Typically, large growers pay “scouts” to drive up and down rows of citrus trees to take inventory and check on the health of each tree by looking at it from top to bottom. That can be time consuming and cost up to $100 per acre in some cases.

“You could spend three-fourths of a day doing that,” said Nick Faryna of Faryna Grove Care & Harvesting, which manages about 1,800 acres of citrus in north Lake County. “And you could spend several days if you’re looking for greening …. It’s expensive when you start paying people to ride every row. You’re using a lot of resources and time.”

Large growers also hire private pilots to fly above their groves to photograph and collect data. That can cost several thousand dollars a pop.
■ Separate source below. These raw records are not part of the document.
Co₂Mn₃Te₆ (space group #148) was studied in PBEsol+DMFT, where its computed bandgap equals 0.00 eV.

Within r2SCAN, neutral Cuᵢ in TlKCl₂ (space group #123) (vs. pure elements, 32 atoms/cell) is found to have a formation energy of 2.57 eV.

Within rVV10, PoHgSe₂ (space group #12) is found to have a lowest zone-center optical phonon frequency (negative if imaginary) of 45.37 1/cm.

Within r2SCAN, the SnHgCu₂S₄(110) surface (space group #31) (d_slab = 10.1 Å) is found to have an electron affinity χ of 4.40 eV.

HgNaPS₄ (space group #82) was studied in r2SCAN, where its hole eff. mass (directional harmonic avg.) equals 1.581 m_0.

Within PBEsol, TiMnSb (space group Pnma) is found to have a net spin moment of 0.67 μB per atom.

Within r²SCAN+rVV10, In(Ge) in Al₄CoSc₂Ge₂ (space group #139) (substituted fraction x = 1/8) is found to have a substitution energy of 1.01 eV.

the Ru₂EuAs₂(101) surface (space group #139) (d_slab = 3.9 Å) was studied in PET-OMat-S (machine-learned potential), where its specific surface energy equals 1.29 J m-2.

Within HSE06, RbCsBr₂F₂ (space group #107) is found to have an a-axis lattice constant of 4.221 Å and a lattice parameter c of 20.12 Å.

InAgAuY (space group #44) was studied in PBEsol, where its Debye temperature derived from elastic moduli equals 197.7 K.

TlCdSbCl6 (space group P312) was studied in PET-OMat-S (machine-learned potential), where its elastic stiffness constant C44 equals 4.79 GPa, its ν (Hill average) equals 0.358, its polycrystalline longitudinal elastic wave velocity vl equals 2.417 km s⁻¹, its vt (polycrystal) equals 1.138 km s⁻¹ and its Debye temperature derived from elastic moduli equals 118.6 K.

SnGe₄Te₅ (space group #8) was studied in PET-OMat-S (machine-learned potential), where its lowest zone-center optical phonon frequency (negative if imaginary) equals 38.17 1/cm.

Zn(Hg) in HgSr₂O₂Br₂ (space group #12) (substituted fraction x = 1/4) was studied in PBEsol, where its substitution energy equals -1.36 eV.

N(O) in Pb₃Zr₅O (space group #193) (substituted fraction x = 1/4) was studied in PBEsol, where its a-axis lattice constant equals 8.486 Å, its lattice parameter c equals 5.780 Å, its mean distance between the dopant and its 6 nearest neighbours equals 2.327 Å and its relative change in volume per atom equals 0.175 %.

Ta2O5 (space group Pmmn) was studied in HSEsol, where its computed largest gap near EF equals 3.730 eV and its computed HOMO-LUMO gap equals 3.730 eV. In experiments on Ta2O5 (phase not stated), the band gap is 4.2 eV (300 K).

Within LDA, neutral Cu(Co) in Ni₂Co₃CuS₈ (space group #160) (28-site supercell) is found to have an electronic DOS in a window of about ±0.4 eV centered on the Fermi energy of 0.591 states/eV per atom.

Ge(As) in Al₂InAs₂Sb (space group #119) (substituted fraction x = 1/10) was studied in r2SCAN (remark: doubtful), where its substitution energy equals 1.61 eV.

Within r²SCAN+rVV10, Ba2LaRuO6 (space group P-1) (remark: not the ground state) is found to have a highest spin magnetic moment among all atomic sites of 1.812 μB. Experiment gives it an ordered moment of 1.96 μB (powder, for Ru, neutron diffraction).

Within MACE-MPA-0 (machine-learned potential), Ni₇Pd₅ (space group #12) is found to have a shear modulus (VRH average) of 64.72 GPa, a polycrystalline Young's modulus (Hill) of 173.2 GPa, a ν (Hill average) of 0.338, a polycrystalline longitudinal elastic wave velocity vl of 5.123 km s⁻¹, a vt (polycrystal) of 2.535 km s⁻¹ and a Debye temperature derived from elastic moduli of 360.7 K.

Zr₂N₂O (space group #139) was studied in r²SCAN+D3(BJ)-ATM (remark: doubtful), where its hole eff. mass (directional harmonic avg.) equals 0.754 m_0.

A two-dimensional (2D) nanosheet of MnAsSe₄ (space group #12) (2 monolayers) was studied in PBEsol+DMFT, where its long-time d-shell moment in the paramagnet (maximum over sites) equals 2.882 μB and its max. d-shell μ_inst equals 3.180 μB.

A film with its surfaces parallel to the (100) planes of Al₃Ag₄ (approx. thickness: 11 Å, orientation: {211} (parent cubic basis), substitution: Li for outermost Ag) was studied in LDA, where its electronic DOS in a window of about ±0.2 eV centered on the Fermi energy equals 0.297 states/eV per atom.

The (100) surface of Cd5S4Se (space group I-4) (9.3 Å film) was studied in HISS+SOC (remark: doubtful: it includes the strain energy of another functional's geometry), where its specific surface energy equals 0.82 J m-2.

Within r²SCAN+SOC, Co₃Mn (space group #166) is found to have an electronic DOS in a window of about ±0.4 eV centered on the Fermi energy of 1.095 states/eV per atom and a magnitude of the largest atomic orbital magnetic moment of 0.073 μB.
Simulation summary

W2IrPt (Pmm2), 1 + 1 superlattice by RPA@r2SCAN => formation energy -0.29 eV per atom
Hf4GaSn (P4/mcc), 1 + 1 superlattice by LAK => density of states within about 0.4 eV of the Fermi level 0.656 states/eV per atom
Ni4Mn2NbTa (P4/nmm), 2:2 superlattice by PET-OMat-S (machine-learned potential) => shear modulus (Hill average) 75.70 GPa, Young's modulus (Hill average) 188.0 GPa, Poisson's ratio (Hill average) 0.242, longitudinal speed of sound in a polycrystal 4.694 km/s, transverse speed of sound in a polycrystal 2.739 km/s, elastic Debye temperature 387.4 K
Au2Cs2TeSe (Amm2), 1:1 superlattice by HSE06 => density 5.774 g/cm³, mean distance to the nearest neighbour 2.885 Å, lattice constant a 7.467 Å, lattice constant b 7.548 Å, lattice constant c 8.841 Å, mean distance from Te to its 2 nearest neighbours 2.589 Å
HgHf2N (P6_3/mmc) by HSE06 => theoretical band gap 0.00 eV
TiNbFe3Pt3 (Pmm2), 1 + 1 superlattice by MACE-MPA-0 (machine-learned potential) => elastic Debye temperature 371.4 K
niobium disulfide (R3m) by HSE06+D3(BJ) => density of states within about 0.4 eV of the Fermi level 0.458 states/eV per atom
SnInPt2Ba2Ge4 (P4mm), 1:1 superlattice by LDA => volume 22.3 Å³ per atom
CoMn3 (P-6m2) by PBEsol => density of states within about 0.4 eV of the Fermi level 1.336 states/eV per atom
Cu3SrSi (P4/nmm) by PBEsol => volume 17.1 Å³ per atom
Zn2SiGeP2Sb2 (P1), 2:2 superlattice by HSE06 => theoretical band gap 1.37 eV
Y2SrH8 (P4/mmm) by PBEsol => formation energy -0.42 eV per atom
neptunyl fluoride, two-dimensional structure by rev-vdW-DF2 (remark: doubtful) => work function 7.30 eV
Co8Fe2WNb (P-4m2), 1:1 superlattice by PET-OMat-S (machine-learned potential) => shear modulus (Hill average) 72.24 GPa, Young's modulus (Hill average) 189.9 GPa, Poisson's ratio (Hill average) 0.314, longitudinal speed of sound in a polycrystal 5.178 km/s, transverse speed of sound in a polycrystal 2.694 km/s, elastic Debye temperature 392.5 K
AlIrBe4 (F-43m) by PET-OMat-S (machine-learned potential) => Poisson's ratio (Hill average) 0.168, longitudinal speed of sound in a polycrystal 7.414 km/s, transverse speed of sound in a polycrystal 4.682 km/s, elastic Debye temperature 723.2 K
Ga2Co2Ir2FeHf (P-4m2) by optB86b-vdW => density of states within about 0.4 eV of the Fermi level 0.541 states/eV per atom, spin polarisation near the Fermi level -37.01 %, largest spin moment on one atom 2.644 μB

AgAuIn2Nb2 (Amm2, orthorhombic) by r²SCAN+SOC (remark: doubtful: it includes the strain energy of another functional's geometry) => mixing enthalpy with respect to P63/mmc NbAuIn and P63/mmc NbAgIn 0.645 meV per atom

{"compound": "Li5Mg2Ag5", "space_group": "No. 12", "method": "r2SCAN, intrinsic part, bands filled at 300 K", "spin Hall conductivity in r2SCAN [ħ/e S/cm]": 77}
Calculated properties

According to DFT (PBEsol), TaNbW6 (P4/mmm) has a lowest ω_opt(Γ) (< 0 if imaginary) of 130.3 cm-1.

At the PBEsol level, V2C in P-3m1 shows a formation energy of -0.54 eV per atom. Experimentally, V2C (phase not stated) has a formation enthalpy of -147.28 kJ/mol, or -0.50881 eV/atom (298 K).

At the r2SCAN level, InScGa2O6 in R3 shows a formation energy of -2.42 eV per atom.

According to LDA, ordered ScAl1.5Ga0.5 in #166 (remark: doubtful: it includes the strain energy of another functional's geometry) has a formation energy of -0.54 eV per atom.

At the vdW-DF-C09 level, Co2AgCu4 in C2/m (remark: doubtful: it includes the strain energy of another functional's geometry) shows a formation energy of 0.22 eV per atom.

According to PET-OMat-S+D3(BJ) (machine-learned potential), As2S2Te in #109 has a formation energy of -0.01 eV per atom.

According to LDA, FeCoSi2 in #4 (remark: doubtful: it includes the strain energy of another functional's geometry) has a formation energy of -0.72 eV per atom.

At the LDA level, ordered Sn0.25Ge0.25Si0.5O2 in #47 (remark: doubtful: it includes the strain energy of another functional's geometry) shows a formation energy of -2.42 eV per atom.

At the PBE level, Sn3S4TeSe in #156 (remark: doubtful: it includes the strain energy of another functional's geometry) shows a formation energy of -0.26 eV per atom.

‘Looking for ways to cut costs’

There are already a variety of other small remote-controlled flying machines — or unmanned aerial vehicles — used to capture images and data, including for urban planning, real estate and infrastructure surveying. Even the U.S. military uses drones piloted remotely for reconnaissance and attack missions.

But Ehsani’s device, along with the software his team is developing, is designed strictly for agricultural applications. And the team has already received calls from growers and companies from around the country showing an interest in his crop copter. The university’s center would then sell the research to a private company or investor.

“Our goal is to develop applications for growers and agriculture,” Ehsani said.

Though the copter is still in its early stages, it could one day become a godsend for growers and farmers, Faryna said. “It quite possibly could develop into an important scouting tool,” he said.

The crop copter shows how the agricultural industry is always looking into the latest in high-tech gadgets to improve production, said Lisa Lochridge of the Maitland-based Florida Fruit & Vegetable Association.

“Growers are more and more looking for ways to cut costs, be more efficient and get higher yields, especially in today’s economy,” she said.

Ehsani recently tested his copter at an oil-palm plantation in Malaysia, where trees can grow higher than 20 feet. That makes it difficult for scouts on the ground to gather data, especially in the warm and humid climate.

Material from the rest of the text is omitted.